[SOLVED] Remove Leading/Trialing spaces from header row in Excel using Python

Remove Leading/Trialing spaces from header row in Excel using Python

I'm using pandas to read an XLSB file into a data frame before using 'to_sql't to push it to my SQLite Database. Engine is using pyxlsb and not an issue.

My issue is that my XLSB column headers (row 1) have a mixture of spaces before and after the column name. This means that the database also captures the errors in the create statement.

CREATE TABLE "EXAMPLE" (
  "NAME " TEXT,
  " AGE" TEXT,
  "POST CODE " TEXT
)

So, do I need to fix the issue before I pd.read_excel? Can I 'to_sql' without using data frame headers? Can I 'to_sql' where the data frame headers don't match the table in the DB by doing a Drop & Insert?

Any guidance would be much appreciated; sadly, fixing the XLSB at source is not an option.

Solution

You can remove unnecessary whitespaces from your column headers after you read the data in from excel using strip() :

df = pd.DataFrame({
    'Name  ': [],
    ' Age  ': [],
    'Post Code  ':[]
    })

df = df.rename(columns=lambda x: x.strip())


print(df.columns)

['Name', 'Age', 'Post Code']

Then you can use to_sql() after the data is cleaned up
────────────────────
» Your assignment:
From the thread about spaces in an Excel header row, please list all the column names in the output shown after "print(df.columns)".

» Data segment:
────────────────────
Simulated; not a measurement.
{"formula": "Cs2SnGeBr6", "space_group": "Fm-3m", "property": "effective masses", "method": {"name": "r²SCAN+rVV10 without spin–orbit coupling or phonons, as the bare bands' conductivity masses, averaged over each edge's carriers at 300 K", "program": "The DFT code and BoltzTraP2 26.3.1", "known_error": "In our tests against HSE06 with spin–orbit coupling, r²SCAN's mean masses were 8% off for the electrons of 12 semiconductors and 13% off for the holes of nine, which were mostly too light."}, "notes": ["The distance to the next band is the least at one k-point, among the states within 0.1 eV of the edge.", "A density-of-states mass gives the effective density of states at 300 K, and can lie under the conductivity mass where a band isn't parabolic.", "Spin–orbit coupling on its heavy atoms can change the masses markedly.", "The remaining notes are on the crystal's structure and ground state.", "With spin–orbit coupling a gap in r²SCAN+rVV10 is usually too narrow, so it needn't be nearer the real one than the gap without."], "caution": "The crystal's structure or ground state is in some doubt; see the notes after the results.", "structure": {"cell": {"a": 11.257}, "sites": [["Cs", "8c", 0.25, 0.25, 0.25], ["Sn", "4a", 0, 0, 0], ["Ge", "4b", 0.5, 0.5, 0.5], ["Br", "24e", 0.256, 0, 0]], "relaxed_in": "r²SCAN+rVV10", "starting_structure": "a calculated one from the Alexandria database"}, "values": {"electron_mass_mₑ": 0.24, "electron_density_of_states_mass_mₑ": 0.76, "effective_density_of_conduction_states_at_300_K_per_cm3": 1.7e+19, "conduction_bottom_at": "Γ", "distance_to_the_next_conduction_band_eV": 0.0, "hole_mass_mₑ": 0.056, "hole_density_of_states_mass_mₑ": 0.05, "effective_density_of_valence_states_at_300_K_per_cm3": 2.8e+17, "valence_top_at": "Γ", "distance_to_the_next_valence_band_eV": 2.65}, "ground_state": {"method": "r²SCAN+rVV10", "program": "dft", "energy_above_hull_meV_per_atom": 20, "magnetic_order": "none"}, "notes_on_the_results": {"notes": ["Three bands meet at the conduction bottom, to within 5 meV.", "The remaining notes are on the crystal's structure and ground state.", "In r²SCAN+rVV10, a gap as narrow as this crystal's is often half the real one, or less."]}, "run_times": {"this_property": ["r²SCAN+rVV10 single point with band energies (10 atoms, 4×4×4 k-mesh, bands at 16 k-points): 7 s on 4 vCPUs (AMD EPYC).", "r²SCAN+rVV10 single point with band energies, 5 runs (10 atoms, 4×4×4 k-mesh): from 5 s (bands at 70 k-points) to 12 s (bands at 320 k-points) on 16 vCPUs, summing to 45 s.", "BoltzTraP2, band interpolation and Boltzmann transport (10 atoms, 4 bands, 428 irreducible k-points): 12 s on 4 vCPUs (AMD EPYC).", "Together these used 13 vCPU-minutes."]}}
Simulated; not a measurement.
{"material": "amorphous C₆₄Si₁₇H₁₄N₅ at 2.744 g/cm³", "nominal_atomic_percent": {"C": 64.0, "H": 14.0, "N": 5.0, "Si": 17.0}, "how_its_cells_were_made": "Learned potentials (NEPs) cooled 6 melts of about 112 atoms (starting temperature 4000 K) at 8.8 to 35 K/ps, at the stated density. Of several coolings of each, the amorphous one of lowest energy was annealed by the learned potential PET-MAD. The amorphous ones were 3 from NEP89. VASP, in r²SCAN+rVV10 without spin, then relaxed each glass's atoms at 0 K. Springs hindered gas molecules from forming while it was hot. The density is an input. So fast a quench leaves far more dangling bonds than a real film has, and the composition may really crystallise or unmix.", "cells": 3, "density": {"method": "It's an input.", "g_per_cm3": 2.74}, "pressure": {"method": "The static pressure at that density, in r²SCAN+rVV10 by our DFT code.", "known_error": "It was within 1.5 GPa of VASP's in 19 films. It depends on the quench, and isn't a prediction of a deposited film's stress.", "caution": "Some of these results are doubtful; see the notes after them.", "gpa": 10.2, "notes_on_the_results": {"caution": ["At this density the quenched network is strongly compressed, so the values below aren't those of a film that is free of stress."]}}, "thermal_conductivity": {"method": "Calculated by the harmonic theory of Allen and Feldman, in r²SCAN+rVV10 without spin, by our plane-wave PAW DFT code. That relaxed each cell's atoms again at its volume, to 0.003 eV/Å, and found its force constants by perturbation theory, at 500 eV and the k-point (¼, ¼, ¼). They were interpolated to 4×4×4 wavevectors. The long-ranged forces of the Born charges are left out in every cell, where the filled and empty levels at that k-point, which may be a defect's, lie within 0.5 eV, and the levels there are smeared by 0.05 eV. A mode's diffusivity sums its couplings to the others by the heat flux, and we gave that sum's delta function a Gaussian's standard deviation of 2.3 to 2.4 meV, which is four spacings of the lower half of the modes. The modes have Bose–Einstein statistics, and the structure is frozen at every temperature. Anharmonicity, the long free paths of sound waves, any electrons' heat and a film's interfaces are left out.", "known_error": "It failed its check, and can read far too low. For 17 films of silicon nitride, silicon and carbon at room temperature, it gave a median 0.7 of the measured value, and 0.4 to 1.0 for eight in ten. It told them apart no better than one constant does. Hydrogenated silicon came out at a third of the measured value, and a bulk diamond-like carbon at under a tenth. Three carbon films read 0.8 to 1.5 at room temperature, and 0.4 to 0.9 at 100 K.", "numerical_tests": "In tests on ten networks' cells, more k-points moved the value at 300 K by 1% or less, and the Born charges' forces by up to 3%. Twice the atoms raised silicon's by 11%. VASP's force constants, with our own sum, agreed within about 1% in one cell.", "cautions": ["Some of these results are doubtful; see the notes after them."], "at_300_k_w_per_m_k": 1.32, "its_standard_error_over_the_cells": 0.05, "by_cell_at_300_k_w_per_m_k": {"1": 1.28, "2": 1.27, "3": 1.42}, "thermal_diffusivity_at_300_k_mm2_per_s": 0.644, "by_temperature_w_per_m_k": {"100 K": 0.431, "150 K": 0.726, "200 K": 0.973, "250 K": 1.17, "300 K": 1.32, "400 K": 1.54, "500 K": 1.68, "600 K": 1.77}, "notes_on_the_results": {"cautions": ["In every cell, halving or doubling the Gaussian changes the value at 100 K by 18 to 25%."]}}, "minimum_thermal_conductivity": {"method": "Cahill and Pohl's formula, for comparison, with the speeds of sound from Voigt's averages of VASP's r²SCAN+rVV10 elastic constants. For those a learned potential proposed how the ions follow a strain.", "known_error": "For 17 films, the value at 300 K was a median 0.75 of the measured one, and 0.55 to 1.5 for eight in ten. It told them apart no better than one constant does.", "longitudinal_and_transverse_speeds_km_per_s": [11.7, 6.69], "at_300_k_w_per_m_k": 1.8, "at_high_temperature_w_per_m_k": 3.5}, "thermodynamics": {"method": "Our harmonic sums over the same r²SCAN+rVV10 modes of our DFT code, at constant volume.", "known_error": "They weren't checked against measurements. They leave out anharmonicity, expansion, the glass transition and the configurational entropy.", "heat_capacity_j_per_g_k": {"100 K": 0.139, "150 K": 0.29, "200 K": 0.45, "250 K": 0.606, "300 K": 0.75, "400 K": 0.994, "500 K": 1.18, "600 K": 1.32}, "vibrational_entropy_at_300_k_j_per_k_and_mole_of_atoms": 6.48, "zero_point_energy_mev_per_atom": 166.0}, "vibrations": {"method": "Our sums over the same harmonic r²SCAN+rVV10 modes and Allen–Feldman diffusivities of our DFT code, with the cells pooled. A participation ratio is 1 where all atoms share a mode's energy equally.", "known_error": "They weren't checked against measurements. In four cells of various glasses, VASP's wavenumbers agreed within about 5 cm⁻¹ (root mean square). So small a cell describes the lowest band poorly, and overstates a localised mode's participation ratio.", "columns": ["per cent of the modes", "their mean diffusivity in mm²/s", "per cent of the conductivity at 300 K", "their mean participation ratio at Γ"], "by_wavenumber_per_cm": {"0 to 200": [3.8, 1.633, 23.4, 0.29], "200 to 400": [15.3, 0.798, 39.9, 0.34], "400 to 600": [15.4, 0.56, 21.5, 0.41], "600 to 800": [16.9, 0.371, 10.5, 0.36], "800 to 1000": [14.6, 0.227, 3.4, 0.23], "1000 to 1200": [11.1, 0.151, 1.0, 0.18], "1200 to 1400": [10.8, 0.074, 0.3, 0.13], "1400 to 1600": [6.1, 0.029, 0.0, 0.07], "1600 to 1800": [1.3, 0.009, 0.0, 0.03], "2000 to 2200": [0.1, 0.0, 0.0, 0.01], "2200 to 2400": [0.1, 0.0, 0.0, 0.01], "2800 to 3000": [1.1, 0.0, 0.0, 0.01], "3000 to 3200": [2.8, 0.001, 0.0, 0.01], "3200 to 3400": [0.4, 0.0, 0.0, 0.01], "3400 to 3600": [0.1, 0.0, 0.0, 0.01]}}, "notes_on_the_results": {"remarks": ["3 of the 6 melts ended with crystallites or stacked layers, and are left out."]}, "run_times": ["r²SCAN+rVV10 relaxation, perturbation theory and Allen–Feldman sums in our DFT code, 3 runs (109 to 113 atoms): 356 to 446 s each on 16 vCPUs (AMD EPYC)."]}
────────────────────
» Solved exercise:
- Name
- Age
- Post Code